● **Exercise requirements**
Every line of the data below is to be written out again exactly.

● **Given material**
+++

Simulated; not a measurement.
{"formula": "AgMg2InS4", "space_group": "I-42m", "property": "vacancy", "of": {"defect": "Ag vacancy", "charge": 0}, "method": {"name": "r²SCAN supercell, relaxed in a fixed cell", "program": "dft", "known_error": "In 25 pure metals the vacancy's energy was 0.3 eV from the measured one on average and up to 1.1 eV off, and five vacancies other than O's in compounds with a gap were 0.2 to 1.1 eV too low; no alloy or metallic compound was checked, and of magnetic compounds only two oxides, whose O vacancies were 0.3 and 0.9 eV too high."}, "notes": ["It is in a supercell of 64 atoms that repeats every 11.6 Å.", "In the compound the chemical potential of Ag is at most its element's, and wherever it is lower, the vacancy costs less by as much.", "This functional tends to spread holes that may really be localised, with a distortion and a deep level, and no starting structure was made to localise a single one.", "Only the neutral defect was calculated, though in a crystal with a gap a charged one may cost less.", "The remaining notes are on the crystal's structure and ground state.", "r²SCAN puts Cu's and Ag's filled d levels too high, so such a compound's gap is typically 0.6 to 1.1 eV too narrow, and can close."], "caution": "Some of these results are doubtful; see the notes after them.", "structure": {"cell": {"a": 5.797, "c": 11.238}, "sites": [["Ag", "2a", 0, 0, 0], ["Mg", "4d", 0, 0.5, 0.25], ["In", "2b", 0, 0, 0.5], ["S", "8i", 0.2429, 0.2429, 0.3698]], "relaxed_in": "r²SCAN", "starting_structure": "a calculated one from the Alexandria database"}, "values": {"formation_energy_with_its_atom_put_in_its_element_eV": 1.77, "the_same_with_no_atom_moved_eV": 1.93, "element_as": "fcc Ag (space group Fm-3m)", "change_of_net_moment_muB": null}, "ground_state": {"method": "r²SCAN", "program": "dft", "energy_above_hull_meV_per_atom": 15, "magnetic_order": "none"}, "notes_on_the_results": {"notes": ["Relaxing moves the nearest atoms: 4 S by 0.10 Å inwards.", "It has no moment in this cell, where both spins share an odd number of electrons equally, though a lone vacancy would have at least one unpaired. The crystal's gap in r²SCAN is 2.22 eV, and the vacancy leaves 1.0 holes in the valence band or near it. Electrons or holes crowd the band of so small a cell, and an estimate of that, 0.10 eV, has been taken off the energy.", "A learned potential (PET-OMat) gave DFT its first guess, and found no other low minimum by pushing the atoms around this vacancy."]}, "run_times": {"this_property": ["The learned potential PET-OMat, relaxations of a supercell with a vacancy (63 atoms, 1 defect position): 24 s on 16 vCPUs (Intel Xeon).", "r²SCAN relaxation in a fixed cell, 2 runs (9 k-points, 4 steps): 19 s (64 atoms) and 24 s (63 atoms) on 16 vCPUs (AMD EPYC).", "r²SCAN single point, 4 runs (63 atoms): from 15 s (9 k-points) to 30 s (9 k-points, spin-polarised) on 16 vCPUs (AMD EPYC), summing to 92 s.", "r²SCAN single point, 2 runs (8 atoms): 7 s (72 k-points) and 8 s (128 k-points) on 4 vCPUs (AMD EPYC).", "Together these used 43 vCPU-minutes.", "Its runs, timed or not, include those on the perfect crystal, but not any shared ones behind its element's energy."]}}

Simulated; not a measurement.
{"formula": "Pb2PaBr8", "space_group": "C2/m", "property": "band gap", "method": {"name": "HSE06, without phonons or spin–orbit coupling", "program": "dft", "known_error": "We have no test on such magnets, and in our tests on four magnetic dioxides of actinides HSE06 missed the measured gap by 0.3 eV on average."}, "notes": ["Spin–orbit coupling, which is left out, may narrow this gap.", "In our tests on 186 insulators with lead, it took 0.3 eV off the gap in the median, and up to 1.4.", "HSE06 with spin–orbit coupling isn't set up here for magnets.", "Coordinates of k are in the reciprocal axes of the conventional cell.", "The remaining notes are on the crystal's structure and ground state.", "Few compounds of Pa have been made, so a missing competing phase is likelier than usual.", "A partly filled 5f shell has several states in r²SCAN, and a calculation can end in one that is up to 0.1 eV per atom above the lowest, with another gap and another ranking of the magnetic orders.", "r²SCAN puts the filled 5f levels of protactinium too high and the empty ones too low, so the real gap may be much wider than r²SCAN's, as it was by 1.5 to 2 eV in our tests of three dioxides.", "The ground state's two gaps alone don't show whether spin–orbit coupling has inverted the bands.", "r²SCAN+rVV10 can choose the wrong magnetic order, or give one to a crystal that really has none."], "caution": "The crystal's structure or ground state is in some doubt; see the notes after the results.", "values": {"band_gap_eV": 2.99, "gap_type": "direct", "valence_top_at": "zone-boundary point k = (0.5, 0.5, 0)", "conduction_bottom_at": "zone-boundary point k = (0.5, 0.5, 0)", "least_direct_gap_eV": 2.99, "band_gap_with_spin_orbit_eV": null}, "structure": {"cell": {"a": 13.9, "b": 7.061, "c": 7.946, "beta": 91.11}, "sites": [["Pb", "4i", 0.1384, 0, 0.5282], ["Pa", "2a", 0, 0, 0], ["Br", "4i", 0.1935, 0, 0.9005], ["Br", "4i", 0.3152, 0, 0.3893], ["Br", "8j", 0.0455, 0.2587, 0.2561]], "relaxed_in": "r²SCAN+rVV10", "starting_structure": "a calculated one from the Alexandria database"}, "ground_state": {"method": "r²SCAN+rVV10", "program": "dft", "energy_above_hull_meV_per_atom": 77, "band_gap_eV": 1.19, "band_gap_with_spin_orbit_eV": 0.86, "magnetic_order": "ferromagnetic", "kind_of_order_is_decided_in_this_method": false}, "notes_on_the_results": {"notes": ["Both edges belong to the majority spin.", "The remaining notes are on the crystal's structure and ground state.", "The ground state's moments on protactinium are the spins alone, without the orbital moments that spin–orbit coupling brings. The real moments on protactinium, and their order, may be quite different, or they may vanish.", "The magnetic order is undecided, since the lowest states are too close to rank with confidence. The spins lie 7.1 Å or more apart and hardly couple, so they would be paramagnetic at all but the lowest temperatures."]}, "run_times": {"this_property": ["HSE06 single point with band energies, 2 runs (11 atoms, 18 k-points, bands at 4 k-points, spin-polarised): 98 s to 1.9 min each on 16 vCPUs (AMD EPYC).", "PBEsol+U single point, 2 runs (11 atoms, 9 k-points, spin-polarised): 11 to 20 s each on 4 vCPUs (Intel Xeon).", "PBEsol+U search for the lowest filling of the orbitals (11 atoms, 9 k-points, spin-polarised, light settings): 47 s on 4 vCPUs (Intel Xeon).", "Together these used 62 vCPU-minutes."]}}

+++

● **Answer box**
Simulated; not a measurement.
{"formula": "AgMg2InS4", "space_group": "I-42m", "property": "vacancy", "of": {"defect": "Ag vacancy", "charge": 0}, "method": {"name": "r²SCAN supercell, relaxed in a fixed cell", "program": "dft", "known_error": "In 25 pure metals the vacancy's energy was 0.3 eV from the measured one on average and up to 1.1 eV off, and five vacancies other than O's in compounds with a gap were 0.2 to 1.1 eV too low; no alloy or metallic compound was checked, and of magnetic compounds only two oxides, whose O vacancies were 0.3 and 0.9 eV too high."}, "notes": ["It is in a supercell of 64 atoms that repeats every 11.6 Å.", "In the compound the chemical potential of Ag is at most its element's, and wherever it is lower, the vacancy costs less by as much.", "This functional tends to spread holes that may really be localised, with a distortion and a deep level, and no starting structure was made to localise a single one.", "Only the neutral defect was calculated, though in a crystal with a gap a charged one may cost less.", "The remaining notes are on the crystal's structure and ground state.", "r²SCAN puts Cu's and Ag's filled d levels too high, so such a compound's gap is typically 0.6 to 1.1 eV too narrow, and can close."], "caution": "Some of these results are doubtful; see the notes after them.", "structure": {"cell": {"a": 5.797, "c": 11.238}, "sites": [["Ag", "2a", 0, 0, 0], ["Mg", "4d", 0, 0.5, 0.25], ["In", "2b", 0, 0, 0.5], ["S", "8i", 0.2429, 0.2429, 0.3698]], "relaxed_in": "r²SCAN", "starting_structure": "a calculated one from the Alexandria database"}, "values": {"formation_energy_with_its_atom_put_in_its_element_eV": 1.77, "the_same_with_no_atom_moved_eV": 1.93, "element_as": "fcc Ag (space group Fm-3m)", "change_of_net_moment_muB": null}, "ground_state": {"method": "r²SCAN", "program": "dft", "energy_above_hull_meV_per_atom": 15, "magnetic_order": "none"}, "notes_on_the_results": {"notes": ["Relaxing moves the nearest atoms: 4 S by 0.10 Å inwards.", "It has no moment in this cell, where both spins share an odd number of electrons equally, though a lone vacancy would have at least one unpaired. The crystal's gap in r²SCAN is 2.22 eV, and the vacancy leaves 1.0 holes in the valence band or near it. Electrons or holes crowd the band of so small a cell, and an estimate of that, 0.10 eV, has been taken off the energy.", "A learned potential (PET-OMat) gave DFT its first guess, and found no other low minimum by pushing the atoms around this vacancy."]}, "run_times": {"this_property": ["The learned potential PET-OMat, relaxations of a supercell with a vacancy (63 atoms, 1 defect position): 24 s on 16 vCPUs (Intel Xeon).", "r²SCAN relaxation in a fixed cell, 2 runs (9 k-points, 4 steps): 19 s (64 atoms) and 24 s (63 atoms) on 16 vCPUs (AMD EPYC).", "r²SCAN single point, 4 runs (63 atoms): from 15 s (9 k-points) to 30 s (9 k-points, spin-polarised) on 16 vCPUs (AMD EPYC), summing to 92 s.", "r²SCAN single point, 2 runs (8 atoms): 7 s (72 k-points) and 8 s (128 k-points) on 4 vCPUs (AMD EPYC).", "Together these used 43 vCPU-minutes.", "Its runs, timed or not, include those on the perfect crystal, but not any shared ones behind its element's energy."]}}

Simulated; not a measurement.
{"formula": "Pb2PaBr8", "space_group": "C2/m", "property": "band gap", "method": {"name": "HSE06, without phonons or spin–orbit coupling", "program": "dft", "known_error": "We have no test on such magnets, and in our tests on four magnetic dioxides of actinides HSE06 missed the measured gap by 0.3 eV on average."}, "notes": ["Spin–orbit coupling, which is left out, may narrow this gap.", "In our tests on 186 insulators with lead, it took 0.3 eV off the gap in the median, and up to 1.4.", "HSE06 with spin–orbit coupling isn't set up here for magnets.", "Coordinates of k are in the reciprocal axes of the conventional cell.", "The remaining notes are on the crystal's structure and ground state.", "Few compounds of Pa have been made, so a missing competing phase is likelier than usual.", "A partly filled 5f shell has several states in r²SCAN, and a calculation can end in one that is up to 0.1 eV per atom above the lowest, with another gap and another ranking of the magnetic orders.", "r²SCAN puts the filled 5f levels of protactinium too high and the empty ones too low, so the real gap may be much wider than r²SCAN's, as it was by 1.5 to 2 eV in our tests of three dioxides.", "The ground state's two gaps alone don't show whether spin–orbit coupling has inverted the bands.", "r²SCAN+rVV10 can choose the wrong magnetic order, or give one to a crystal that really has none."], "caution": "The crystal's structure or ground state is in some doubt; see the notes after the results.", "values": {"band_gap_eV": 2.99, "gap_type": "direct", "valence_top_at": "zone-boundary point k = (0.5, 0.5, 0)", "conduction_bottom_at": "zone-boundary point k = (0.5, 0.5, 0)", "least_direct_gap_eV": 2.99, "band_gap_with_spin_orbit_eV": null}, "structure": {"cell": {"a": 13.9, "b": 7.061, "c": 7.946, "beta": 91.11}, "sites": [["Pb", "4i", 0.1384, 0, 0.5282], ["Pa", "2a", 0, 0, 0], ["Br", "4i", 0.1935, 0, 0.9005], ["Br", "4i", 0.3152, 0, 0.3893], ["Br", "8j", 0.0455, 0.2587, 0.2561]], "relaxed_in": "r²SCAN+rVV10", "starting_structure": "a calculated one from the Alexandria database"}, "ground_state": {"method": "r²SCAN+rVV10", "program": "dft", "energy_above_hull_meV_per_atom": 77, "band_gap_eV": 1.19, "band_gap_with_spin_orbit_eV": 0.86, "magnetic_order": "ferromagnetic", "kind_of_order_is_decided_in_this_method": false}, "notes_on_the_results": {"notes": ["Both edges belong to the majority spin.", "The remaining notes are on the crystal's structure and ground state.", "The ground state's moments on protactinium are the spins alone, without the orbital moments that spin–orbit coupling brings. The real moments on protactinium, and their order, may be quite different, or they may vanish.", "The magnetic order is undecided, since the lowest states are too close to rank with confidence. The spins lie 7.1 Å or more apart and hardly couple, so they would be paramagnetic at all but the lowest temperatures."]}, "run_times": {"this_property": ["HSE06 single point with band energies, 2 runs (11 atoms, 18 k-points, bands at 4 k-points, spin-polarised): 98 s to 1.9 min each on 16 vCPUs (AMD EPYC).", "PBEsol+U single point, 2 runs (11 atoms, 9 k-points, spin-polarised): 11 to 20 s each on 4 vCPUs (Intel Xeon).", "PBEsol+U search for the lowest filling of the orbitals (11 atoms, 9 k-points, spin-polarised, light settings): 47 s on 4 vCPUs (Intel Xeon).", "Together these used 62 vCPU-minutes."]}}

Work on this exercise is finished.